Anomic suicide occurs when there is lack of regulation in the society. This type of suicide is dell to a sudden breakdown of the social equilibrium such as sudden business depression, inflation etc. Suicides occur after bankruptcies-insolvency or even after winning a lottery are many commit suicide. It follows, therefore, that such suicides are not only conditioned by some sudden disastrous change in the life of an individual, but it can also be governed by some sudden change for the better in an individual’s life. The increasing poverty is not an adequate explanation of such suicides because the suicide rate increases not only in case of poverty, but also due to prosperity. The important fact to be noted in this connection is that many persons are unable to adjust themselves to such sudden violent changes in their life’s organisation, whether the change is towards a happy or unhappy direction. Under such circumstances anomic suicide moreover solves their personal dilemma.

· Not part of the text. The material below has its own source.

NiZnPbO₄ (RT): ML-estimated bulk modulus = 196 GPa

In analysing the consequences of anomie, Durkheim showed that there was a high rate of anomic suicide among those who are wealthy as well as divorced persons. Sudden changes in the standard of living or the breakdown of a marriage throws life out of gear and puts norms in a flux. Like economic anomie, domestic anomie resulting from the death of husband or wife is also the result of a destruction that upsets the scale of life.
This occurs due to excess of social regulation. The opposite of altruistic suicide is fatalist which arises as a result of increased control over the individual by the group. When there was an excess or strict regulation, which become un-tolerable then the individual commits this type of suicide. It was committed by subjects whose futures were doomed and whose passions were choked by an oppressive discipline.
Durkheim’s theory of suicide has been subjected to searching criticisms. Durkheim has given importance to the social factors in suicide and has reduced the importance of other factors. Durkheim’s theory of suicide is said to be more supported by argument than by fact.
This theory is based upon incomplete statistics dealing with only small numbers many objections are raised to Durkheim’s study of Suicide, but still it remains a classics work whose relevance to sociology is by no means exhausted today.